Smallholder Support

Smallholder farmers are central to the aims of the FACT Dialogue. They produce a significant share of the agricultural commodities at the heart of FACT’s work, and play a critical role in protecting forests and ecosystems while sustaining global supply chains.

Yet, smallholders often require scaled-up and coordinated support to:

  • Access emerging sustainable markets;
  • Meet evolving sustainability, traceability, and transparency requirements;
  • Benefit fairly from certification and sustainability initiatives

The Challenge Smallholders Face

As global sustainability and trade requirements evolve, smallholders frequently encounter barriers that limit their participation, including:

High costs and complexity of traceability and certification systems;

Limited technical, financial, and organizational capacity;

Gaps in access to information, finance, and climate-resilience support.

While these requirements are essential to tackling deforestation and improving sustainability in supply chains, without targeted support they risk excluding smallholders rather than including them.

Promising Approaches Identified by FACT Members

FACT member countries have identified six promising approaches to scale up effective support for smallholder farmers:

Strengthening farmer organizations:
Supporting the formation and professionalization of cooperatives and producer groups.

Building technical capacity at lower cost:
Improving access to affordable technical assistance and training.

Enhancing land and tenure security:
Including measures that improve transparency and recognition of land rights.

Improving access to finance:
Promoting long-term, predictable financial support through partnerships with local financial institutions and SMEs.

Expanding access to information:
Using local, trusted and culturally appropriate communication channels.

Strengthening climate resilience:
Supporting adaptation and ecosystem restoration, while addressing the gap in climate finance reaching smallholders.

Smallholders remain highly vulnerable to climate impacts, yet continue to receive only a small share of available climate finance – despite their central role in global food production.

Country Experiences and Practical Insights

These country experiences illustrate how FACT’s dialogue helps surface practical approaches to supporting smallholders within national sustainability and traceability systems, and how shared learning can inform action across different commodities and contexts.

Ghana (Cocoa):

The Ghana Cocoa Traceability System (GCTS) supports hundreds of thousands of smallholder farmers by providing digital traceability, training and capacity -building.

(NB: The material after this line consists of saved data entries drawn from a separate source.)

crystal	space group	case	theory	remark	result	experimental value
Se₂Si	P2₁/c	point defect Ir_Si (site 2 of 2), on 1 of 8 sublattice sites	r²SCAN+D3(BJ)	doubtful	calculated widest DOS gap near the Fermi level EF 0.351 eV	undoped Se2Si (phase not stated): band gap = 2.4 eV
ordered Mg₀.₁₂₅Cd₀.₃₇₅Zn₀.₅O	Pm	point defect S_O (site 8 of 8), on 1 of 16 sublattice sites	hybrid DFT (HSE06)	-	calculated widest DOS gap near the Fermi level EF 1.840 eV; calculated ε(lowest unoccupied) − ε(highest occupied) 1.840 eV	-
AlHfNbO6	P42nm	-	M06-SX	-	calculated widest DOS gap near the Fermi level EF 4.684 eV; calculated ε(lowest unoccupied) − ε(highest occupied) 4.684 eV	-
Mg₂O₄Si	P3̄m1	point defect In_Si, doped with 12.5% indium	DFT (r2SCAN)	-	calculated widest DOS gap near the Fermi level EF 4.815 eV; calculated ε(lowest unoccupied) − ε(highest occupied) 0.048 eV	undoped Mg2O4Si (forsterite, Pnma): band gap = 8.7 eV (300 K, normal-incidence specular reflectance)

First-principles data

We ran rev-vdW-DF2 on the reaction MoH2Cp2* → MoH2(Cp)* + (Cp)* on Mo(110) precovered with 1.7 (Cp) per nm² (1.75 nm² cell) (remark: the barrier may be far too high, as the path may not begin at the reactant's lowest pose) and found that its breaking Mo-C bond distance at the TS is 2.75 Å, its abs(ν_imag) at the TS, rigid slab is 72 cm^-1, its net Bader charge on the adsorbate in the activated complex is -1.58 e and its E_ZPE(TS) − E_ZPE(IS) is -0.01 eV.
InSb5Te9 (Cm, monoclinic), two-dimensional (2D) nanosheet, 1 monolayer / HISS (remark: doubtful) / electron affinity: 4.5 eV
ScTeI (P3m1), sheet, 2 layers / r²SCAN+D3(BJ) (remark: doubtful) / electron affinity: 3.6 eV
ZrSn4S10, two-dimensional (2D) nanosheet / optB86b-vdW / electron affinity: 5.8 eV
alpha-V2O5 (Pmmn), (100) surface, 3.5 Å film / LDA / electron affinity: 5.5 eV [observed: V2O5 (Pmmn): electron affinity = 6.46 eV]
(11-20)-oriented Rb2O surface (R-3m, rhombohedral), slab thickness = 4.2 Å / MGGAC (remark: doubtful: the cells may differ in a second way, such as a distortion that only some of them made, so their differences needn't come from the stated change) / electron affinity: 1.0 eV
(11-20)-oriented Sr2AuN surface (R3m, rhombohedral), slab thickness = 7.6 Å / LDA / electron affinity: 2.2 eV
HgPbO3 (R-3), (11-20) surface, 11.6 Å film / HSE06 / electron affinity: 6.4 eV
Nb2Te3 (P21/m), (010) surface, 3.6 Å film / HSE06 (remark: doubtful: this k-mesh is coarse for a metal) / electron affinity: 4.4 eV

DFT results

rhombohedral Br2P4Si4Zn (R-3m)
functional: r²SCAN
cell volume per atom: 22.7 Å³ per atom

rhombohedral AsLa2LiO6 (R-3)
functional: r²SCAN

The system maps farms, tracks cocoa from farm to export, and helps farmers comply with evolving international sustainability and traceability requirements, including the European Union Deforestation Regulation (EUDR). By integrating smallholders into a national platform, the GCTS strengthens market readiness while improving transparency and resilience in the cocoa sector.

Malaysia (Palm Oil)

The Malaysian Sustainable Palm Oil (MSPO) certification scheme ensures sustainability and end-to-end traceability for all actors in the palm oil value chain, including smallholders. Independent smallholders are organized into clusters (SPOCs) and cooperatives (KPSMs), receiving training, support, and digital tools that make compliance affordable and scalable. The system links production data to buyers and regulators, reducing administrative burdens, improving due diligence, and helping smallholders participate in global markets.

These country experiences highlight how national systems can integrate smallholder support, traceability and market access, providing practical lessons.

How FACT Supports Smallholder Inclusion

FACT facilitates dialogue and peer learning among member countries to:

Share best practices on supporting smallholders within national sustainability frameworks;

Identify scalable approaches to inclusion across commodities and regions;

Strengthen alignment between sustainability goals, market expectations, and local realities.